Tuesday, June 30, 2009

Consumer Confidence and the Second American Revolution

Proof that I'm not a pessimist, but rather a realist, comes from The Conference Board's latest Consumer Confidence reading. As it turns out, pessimism may turn out to be a new national pastime if the 5000 households surveyed are any indication.

Check out these figures:
The overall index stands at 49.3 in June, down from 54.8. That number is much worse than it would appear on the surface. Consider that the index is calibrated to conform to a 1985 reading of 100. Well, life certainly wasn't perfect in 1985, so the index being more than halved in the subsequent 24 years means what? People are only half as satisfied or confident as they were then? In any case, it's not good.

Here's the really terrifying stuff. though. The percentage of people claiming that business conditions were "good" fell to 8.0%, from 8.8%. 8 percent! Now that's what I call pessimistic. There's more: People who thought jobs were plentiful: 4.7%; people who thought their incomes would increase in the next six months: 9.8%. Less than one in ten people expect a raise by December. That's pretty gloomy, no? Or maybe, just maybe, the people in this survey, which we assume is a nice cross-section of America, are not pessimists, but realists, who have seen the government's attempts at stimulus fall flat, who maybe don't believe all the lies from the controlled media, and who may have been around long enough and been through enough to lose faith in the federal government and its promises to fix everything.

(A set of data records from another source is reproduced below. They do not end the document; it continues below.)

Trigonal Rh3Pt2Ni from first principles

Rh3Pt2Ni was derived from Ru3Pt2Ni (P3m1; itself made from Ru by substitution) by replacing Ru by Rh.

How was it computed?
The geometry is from r2SCAN (our DFT code, 500 eV cutoff) under symmetry constraints. Values from the hybrid HSE06 (our DFT code) and PBEsol (our DFT code) follow a separate relaxation.

Computing times, on virtual CPUs of a shared AMD EPYC server
Method | k-points | One run
r2SCAN (our DFT code) | 15×15×3 | 2.5 min on 1 CPU
r2SCAN (VASP) | 15×15×3 | not given
PBEsol (our DFT code) | 15×15×3 | 85 s on 1 CPU
OFR2 (VASP) | 15×15×3 | not given
r2SCAN (our DFT code, second run) | 15×15×3 | 1.9 min on 1 CPU
HSE06 (our DFT code) | 12×12×3 | 87 s on 8 CPUs
PBEsol+DMFT (w2dynamics) | 22×22×4 | not given
One run is the wall time to compute the 6-atom cell from scratch, at fixed geometry with those k-points, plus any analysis of its bands, orbitals and charges, which differs between methods. DMFT's k-points and times are for primitive cells, which can have fewer atoms, and one run covers its bands and all the iterations of its loop.

r2SCAN tends to overstate a metal's moments. HSE06 tends to make a metal's bands too wide and its moments too large, so a GGA is often nearer to measurement. The density of states is a broadened average over interpolated bands, and can be 20% or more from the value at the Fermi level itself. Bulk Rh3Pt2Ni was computed with parallel spins. At its relaxed geometry under PBEsol, one antiparallel start ends about 15 meV per magnetic atom lower, so the moment, gap and stability given are not the ground state's. That test may not hold for r2SCAN, which finds much larger moments.

Where are the atoms?
data_Rh3Pt2Ni
_symmetry_space_group_name_H-M 'P3m1'
_symmetry_Int_Tables_number 156
_cell_length_a 2.718
_cell_length_b 2.718
_cell_length_c 13.186
_cell_angle_alpha 90
_cell_angle_beta 90
_cell_angle_gamma 120
loop_
_atom_site_label
_atom_site_fract_x
_atom_site_fract_y
_atom_site_fract_z
Ni1 0.3333 0.6667 0.7541
Rh1 0.3333 0.6667 0.0727
Rh2 0.3333 0.6667 0.4215
Rh3 0.6667 0.3333 0.9079
Pt1 0.6667 0.3333 0.2478
Pt2 0.6667 0.3333 0.596

What does the calculation predict?
Method | Formation energy (eV/atom) | Spin moment per atom (μB) | Volume per atom (Å³) | Density of states at E_F (states/eV per atom)
r2SCAN | 0.037 | 0.78 | 14.06 | 1.22
HSE06 | n/a | 1.05 | n/a | 0.45
PBEsol | 0.065 | 0.29 | 13.68 | 1.87

It has no band gap in r2SCAN, and the states at the Fermi level are mainly Rh d and Pt d. It has none in HSE06 either. Dynamical mean-field theory (PBEsol+DMFT in w2dynamics; U = 8.5 eV and J = 0.93 eV on Ni d; U = 4.5 eV and J = 0.67 eV on Rh d) describes the paramagnet at 600 K. Such results depend on U and J. The paramagnet is a Fermi liquid. It has a mass enhancement of 1.4 and no large unscreened d moment.

What is known of its stability?
At 0 K, the machine-learned potential SevenNet-l3i5 finds no imaginary vibration at the zone centre. In r2SCAN it is unstable against its elements.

America has always been an optimistic nation, but considering the current crop of politicians (largely failures) in the power structure of Washington, it is conceivable that many people have lost their patience and are losing faith in the "system," which is clearly broken and not about to be fixed by the people who broke it.

This is not to say that Americans are becoming pessimists, it's just saying that they're fed up with the status quo, and actually have been for quite some time. Americans may also be sending a message to Washington which goes something like this:

"We don't want more debt. We don't want a $1.75 trillion deficit. We want you (the government) to tighten your belts, cut spending and trim some of the fat. We are not on board with tax-and-spend, cap-and-trade, more expensive health care and the rest of your proposed plans for us. We are not standing with you, because you don't stand for us. If you continue, we shall stand against you."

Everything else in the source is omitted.